The Texas night sky is full of life. On almost any night of the year, there are insects from ground level up to over a mile high. And where there are insects, you’ll find bats trying to catch them. For ecologists, however, this is a very challenging place to work. Studying tiny animals so far overhead is very difficult! As a result, clever scientists are adapting some amazing technologies to allow us to “see” what’s going on up there.

The Batscan, a.k.a. Birdscan, a special radar for tracking animal migration. Now it’s learning to recognize bats!

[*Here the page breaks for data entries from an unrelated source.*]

strontium germanate in P2_12_12_1 | r²SCAN | elastic stiffness constant C11 76.9 GPa | elastic stiffness constant C12 52.1 GPa | elastic stiffness constant C13 37.1 GPa | elastic stiffness constant C22 112 GPa | elastic stiffness constant C23 35.1 GPa | elastic stiffness constant C33 101 GPa
Hf2ZrZn in P4/mmm | r²SCAN | Fermi-level DOS projected onto Hf 5d orbitals (per eV per Hf atom) 1.08 | Fermi-level DOS projected onto Zr 4d orbitals (per eV per Zr atom) 0.74 | Fermi-level DOS projected onto Zn 3d orbitals (per eV per Zn atom) 0.015
CsNaPuO3 in P2_1/m | r²SCAN | μ_0M_s 0.39 T
K3Co(NO2)6 in Fm-3 | r2SCAN+U | pressure derivative of the band gap -25.4 meV/GPa | computed hydrostatic deformation potential of the gap (dE_g/dlnV) 0.68 eV | computed hydrostatic deformation potential of the lowest direct gap (dE/d ln V) 0.73 eV | bulk modulus 26.8 GPa
NpSnCl6 in R-3 | r2SCAN+U | formation enthalpy -1.71 eV atom⁻¹
Sc12Pd6Bi in Im-3 | r²SCAN | V/N 21.4 Å^3/atom
Mg2InGa4 in P1 | r²SCAN | 4p orbital population per Ga atom (occupied states) 2.4 | EF-referenced center of mass of the occupied Ga 4p partial DOS -3.45 eV
Sc(ClO4)2(OH)·H2O in P21/c | r2SCAN+SOC | valence-band spin splitting 0.00 meV | valence-band spin-splitting coefficient α 0.00 eV Å | SOC-induced conduction-band spin splitting 0.00 meV | spin-splitting coefficient αCB 0.00 eV Å
Cs2AgPdF6 in Fm-3m | r²SCAN | magnetic moment 0.10 μ_B/atom
MnCoB2 in P2_1/m | r²SCAN | magnetic moment 0.00 μ_B/atom [experimental value: Co0.5Mn0.5B (alloy, Pnma): saturation moment per atom = 0.4245 μB (VSM)]
Tl3U2NpS6 in C2/m | r2SCAN+rVV10 | magnetic moment 0.00 μ_B/atom
C2H9FeNO7P2 in P-1 | r2SCAN+U+rVV10 | elastic stiffness constant C24 5.4 GPa | elastic stiffness constant C25 -5.7 GPa | elastic stiffness constant C26 5.0 GPa | elastic stiffness constant C34 -7.5 GPa | elastic stiffness constant C35 -6.2 GPa | elastic stiffness constant C36 -2.0 GPa
RbBaFe2Br8 in P-1 | r2SCAN+U+rVV10 | average Bader volume per Rb atom 31.8 Å3 | average Bader volume per Ba atom 28.2 Å3 | average Bader volume per Fe atom 13.2 Å3 | average Bader volume per Br atom 38.5 Å3
VPd3Pt4 in I4/mmm | r²SCAN | ρλ product along the least favorable axis 16.8 ×10⁻¹⁶ Ω m²
Eu(SO4)Cl in P2_1/c | r²SCAN | V/N 15.1 Å^3/atom
NaMn3Cl8 in C2/m | r2SCAN+U+rVV10 | elastic stiffness constant C44 5.6 GPa | elastic stiffness constant C55 4.7 GPa | elastic stiffness constant C66 19.8 GPa | elastic stiffness constant C15 -1.2 GPa | elastic stiffness constant C25 3.1 GPa | elastic stiffness constant C35 0.4 GPa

Simulation summary

CHGNet 0.3.0 (machine-learned potential) run on Hg2SSe in P-4m2 finished: compression modulus = 44 GPa
rev-vdW-DF2 run on Ge2As2Te5 in P-3m1, no. 164, +3% biaxial strain in the (0001) plane finished: energy relative to the unstrained structure = 12.59 meV per atom, mean in-plane stress σ∥ (positive = tensile) = 2.346 GPa
DFT (PBEsol) run on InGaAlSb3 in Cm, Cm order with 57% unlike pairs finished: average volume per atom = 30.8 A^3/atom
DFT-LDA run on molybdenum monoarsenide in I41md, no. 109 finished: average volume per atom = 15.7 A^3/atom
r2SCAN meta-GGA run on normal spinel manganese gallate (remark: not the ground state) finished: magnetic moment per atom = 0.71 μ_B/atom
DFT (PBE) run on Y2TaPO8 in Cm finished: ρ = 6.050 g cm⁻³, average nearest-neighbour interatomic distance = 1.883 Å, length of lattice vector a = 14.69 Å, b = 3.765 Å, lattice constant c = 5.149 Å, interaxial angle β in the conventional cell = 93.61 degrees
DFT-LDA run on InLiO in P4/mmm, no. 123 finished: D(E) averaged from about 0.4 eV below to about 0.4 eV above EF = 0.155 states/eV per atom
PET-OMat-S (machine-learned potential) run on ScAlPAs in Pmn21, no. 31 finished: heat of formation = -0.75 eV/atom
C6H6AlIO2 [P-1], at 0.5 GPa; HSE06+D3; calculated smallest direct gap 4.132 eV
MgGeO3 [Pnma], on the lattice of MgSiO3; DFT-PBEsol; calculated smallest direct gap 4.498 eV; vs measured: unstrained MgGeO3 (Pbca): optical gap = 5.68 eV (polycrystal, 295 K, diffuse reflectance)
InB2N3 [P63/m]; evGW0@r2SCAN; calculated smallest direct gap 3.398 eV
C22F14 [C2/m]; HSE06+D3; calculated smallest direct gap 3.133 eV; vs measured: C22F14 (P21/c): optical gap = 1.78 eV (film, spectroscopic ellipsometry)
BaSF6 [C2]; hybrid DFT (HSE06); calculated smallest direct gap 6.109 eV; 50th-percentile optical transition energy 12.58 eV
SrTi3O7 [P21/m], +1% uniaxial strain along [100]; r2SCANh; calculated smallest direct gap 4.071 eV
C12H24N2S2 [P-1], at 3 GPa; HSE06+D3(BJ) (remark: doubtful: the cell isn't fully relaxed); calculated smallest direct gap 2.973 eV; direction-averaged hole mass mh (harmonic mean) 4.224 m_e
ZnY2SiN4 [I-42m]; MS0; calculated smallest direct gap 2.013 eV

First-principles data

Q: What does r2SCAN give for TiPS [Immm]?
A: The absorptance averaged over the solar spectrum in the opaque limit is 53 %, the visible light transmission (VLT) through a 10 nm film is 25 %, the hyperbolic bandwidth is 0.00 eV and the ⟨ε2^inter⟩ (800–2500 nm) is 14.

Task: estimate the r2SCAN+rVV10 result for C₁₁H₈Br₂ [P1̄].
Answer: formation energy per atom 0.00 eV per atom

The reaction Ru(chd)(CO)2* + H2 → Ru(chd)(CO)2(H2) (which leaves the surface) on amorphous SiO2 with 4.1 OH per nm², carrying the product of Ru(chd)(CO)3 → Ru(chd)(CO)2* + CO (1.45 nm² supercell, gas pressure 10 Pa) was studied in transition-state theory on ωB97M-V//r2SCAN+rVV10 (remark: not checked against measurements; a higher saddle may lie on the way; one patch of a glass that a learned potential made; the precursor's own reaction is doubtful; the slab has a lower form), where its Arrhenius activation energy referenced to the adsorbed state at 250 °C equals 0.22 eV, its log10 of the rate constant from the adsorbed state in s⁻¹ at 250 °C equals 9.5, its decadic logarithm of the reverse reaction rate constant, k in s⁻¹, at 250 °C equals 9.3 and its log10 of the reaction probability at 250 °C equals -3.0.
compound  space group  method  R at λ = 450 nm [%]  R at λ = 550 nm [%]  R at λ = 633 nm [%]  R at λ = 650 nm [%]
La2NiSn3  Pmm2, orthorhombic  r2SCAN  47  45  49  50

This equipment from Vogelwarte, the Swiss Ornithological Institute,  is a specialized radar that “sees” animals flying overhead. It looks straight up and can discriminate targets as small as a large moth at altitudes from 50 meters high up to over 2500 meters (over a mile!) high. It was designed to study  bird migration and can recognize birds and insects and tell how high they are, which direction they are flying, and how fast they are going. We have temporarily installed it near Seguin, Texas to train it to recognize bats. Because this site is close to the largest Brazilian free-tailed bat colony in the world, it will record echos at night of hundreds of bats flying overhead. The blue image above is a visual snapshot of what the radar saw over time at this site on a recent night. The numbers on the left are the altitude in meters – so this shows what the radar saw from 200 up to 800 meters overhead (that’s 650 feet up to 2500 feet). The green circles over larger swoops are probably bats, and the red crosses over smaller swoops are insects. There are surely insects higher than appear here, but the radar doesn’t see smaller insects much higher than 200 meters or so.  Because this is Texas and everything is larger and more abundant than other places, we’ll have to do some work to calibrate the readings. Once we have a better idea of what the targets actually are, I’ll explain more about how to interpret these diagrams in a future blog post.

This data will help scientists to distinguish between birds and bats at sites anywhere else in the world. This is a collaborative project involving Cornell University, the University of Massachusetts, the Swiss Ornithological Institute, the University of Tennessee, and other research groups interested in applying advanced technologies to studying animal migration.